Not just a nostalgia-fest

Despite its inspiration, Saturday Morning Cartoons is not just a nostalgia-fest for Gen-X parents. To make sure there is appeal for all ages, five of the six short plays are collaborations between the playwrights and their kids. A sixth piece, ”Janitor Smells,” is the work of a single adult, but it’s so well executed it gets a pass. The sketches evoke characters and plot lines from classic and modern cartoons, as well as comic books and video games, so that kids and parents will have to work together to figure out all the references.

Evil scientist Roger Wickersham (Ph.D.!)

The humor works on two different levels most of the time, too.
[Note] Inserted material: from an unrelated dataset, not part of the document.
RPBE run on Sc substituting for Al at the Σ11 (113)[1-10] symmetric tilt grain boundary in L12 Al3Sc, solute coverage of 0.9 nm⁻² (remark: not checked against measurements) finished: segregation energy from the same sort of site in bulk Al3Sc (negative if bound) (most stable site) = -0.51 eV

Kids and parents won’t necessarily get the same jokes, which opens up a lot of opportunity for discussion afterwards. There are no teachable moments here, just a chance for parents and kids to share what makes them laugh.
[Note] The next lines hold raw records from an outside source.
## hafnium titanium tantalum nitride HfTi₃TaN₅ in R3m
SevenNet-l3i5 (machine-learned potential) results
V/N: 10.3 Å^3/atom

## cubic perovskite SrNbO₃
GGA-PBE results
V/N: 13.4 Å^3/atom
experimental value: SrNbO3 (Pnma): volume 13.07 Å³/atom (diffraction)

## Cu₃PAs in P6̄m2, pressure: 2 GPa
GGA-PBE results
V/N: 17.5 Å^3/atom

## scandium nickel fluoride ScNi₂F₈ in I4̄2m
PBE+U results
V/N: 11.3 Å^3/atom

## BaCuPbO4 in I4mm
PET-MAD-S 1.6 (machine-learned potential) results
V/N: 14.0 Å^3/atom

## rubidium yttrium sulfide RbYS₂ in R3̄m
GGA-PBE results
V/N: 27.6 Å^3/atom
experimental value: volume 26.95 Å³/atom (302 K, diffraction)

## Pd5GaAs in P4/mmm, +1% uniaxial strain along [110]
SevenNet-l3i5 (machine-learned potential) results
V/N: 16.0 Å^3/atom

## Al4Se3S in P3m1, +0.8% biaxial strain in the (0001) plane
r2SCAN+D3(BJ) results
V/N: 24.3 Å^3/atom

## magnesium zinc oxide MgZnO₂ in R3m, -0.75% (101̄0) biaxial strain
rigid-ion Morse (force field) results
V/N: 11.8 Å^3/atom

## zinc cadmium oxide ZnCdO₂ in P4/mmm, +1.2% (100) biaxial strain
DFT-LDA results
V/N: 11.3 Å^3/atom

## C in R-3
GFN1-xTB (tight binding) results
V/N: 5.4 Å^3/atom
experimental value: C (Fd-3m): volume 5.67 Å³/atom (323 K, diffraction)

## LuZn₃PAs₂ in P6̄m2, uniaxial strain ∥ [0001]: -0.5%
PET-OMAD-S (machine-learned potential) results
V/N: 24.4 Å^3/atom

## anatase titania
GGA-PBEsol results
V/N: 11.3 Å^3/atom
experimental value: volume 11.35 Å³/atom (298 K, diffraction)

## Pb₂SbBr in P3m1, -0.75% (0001) biaxial strain
r²SCAN results
V/N: 38.5 Å^3/atom

## GeTaCSn in Pmm2, pressure: 20 GPa
GGA-PBE results
V/N: 16.9 Å^3/atom

## strontium aluminum zirconium oxide SrAl₂ZrO₆ in R32
GGA-PBEsol results
V/N: 10.2 Å^3/atom

## gallium aluminum phosphide Ga₂AlP₃ in Cmc2₁, Cmc21 chemical order, 33% hetero-pairs
GFN1-xTB (tight binding) results
V/N: 22.1 Å^3/atom

## cubic lead zirconium oxide in Pm3̄m
GGA-PBEsol results
V/N: 14.1 Å^3/atom
experimental value: PbZrO3 (Pbam): volume 14.27 Å³/atom (100 K, diffraction)

## L10 ZnPt in P4/mmm
SCAN results
V/N: 13.8 Å^3/atom
experimental value: volume 14.40 Å³/atom (diffraction)

## zinc telluride in P6₄22, +1.5% (0001) biaxial strain
DFT-LDA results
V/N: 25.1 Å^3/atom
experimental value: unstrained ZnTe (F-43m): volume 28.08 Å³/atom (diffraction)

## SrZrO₂Se in P4/mmm
GGA-PBE results
V/N: 19.4 Å^3/atom

## SrAlGa in P-6m2
r²SCAN results
V/N: 26.8 Å^3/atom

## WAl in Cmmm
GGA-PBEsol results
V/N: 15.1 Å^3/atom

## silver chloride Ag₂Cl in P3̄m1
r²SCAN results
V/N: 19.4 Å^3/atom

## intermetallic Ag₂AuSn in Pmm2
SevenNet-0 (machine-learned potential) results
V/N: 19.6 Å^3/atom

## Ge3C in Cm
DFT-LDA results
V/N: 16.2 Å^3/atom

## hafnium niobium nitride Hf₃Nb₂N₅ in R3̄m, uniaxial strain ∥ [11̄00]: +1%
r²SCAN results
V/N: 11.2 Å^3/atom

## orthorhombic-I hafnium dioxide in Pbca
MACE-MPA-0+D3(BJ) (machine-learned potential) results
V/N: 11.6 Å^3/atom
experimental value: volume 11.04 Å³/atom (diffraction)

## BaAlPO3F2 in P-62c
SevenNet-l3i5 (machine-learned potential) results
remark: doubtful: it relaxed to a cell whose proportions differ from the given one's by over 8%
V/N: 14.6 Å^3/atom

## cubic barium titanium oxide
optB86b-vdW results
V/N: 12.9 Å^3/atom
experimental value: volume 12.86 Å³/atom (diffraction)

## potassium zinc zirconium oxide K₂ZnZrO₄ in F4̄3m, pressure: 1.5 GPa
GGA-PBEsol results
V/N: 21.5 Å^3/atom

## cadmium gallium arsenide CdGa₂As₂ in Cmmm
PBE+D3(BJ) results
V/N: 20.4 Å^3/atom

Saturday Morning Cartoons displays all the attention to detail and performance quality of a major theatrical production. The sketches capture the silliness of real cartoons with simple sets and costumes that mimic the rough caricatures of commercial television cartooning. Roles like Minecraft Steve and Evil Scientist Roger Wickersham (Ph.D.!) may not have the scope for emotional depth that you would find in Hamlet or Othello, but the actors inhabited their cartoonish realities in full color. My 5-year-old was so engaged in the performance that she jumped when a cardboard block of TNT landed in the aisle next to her.


Is it right for your kid?

There is absolutely nothing to give parents pause about this production. It’s a morning of live theater for less than the cost of a movie matinee. Nothing is scary, violent or rude. The show’s six short sketches run under an hour; there is no intermission.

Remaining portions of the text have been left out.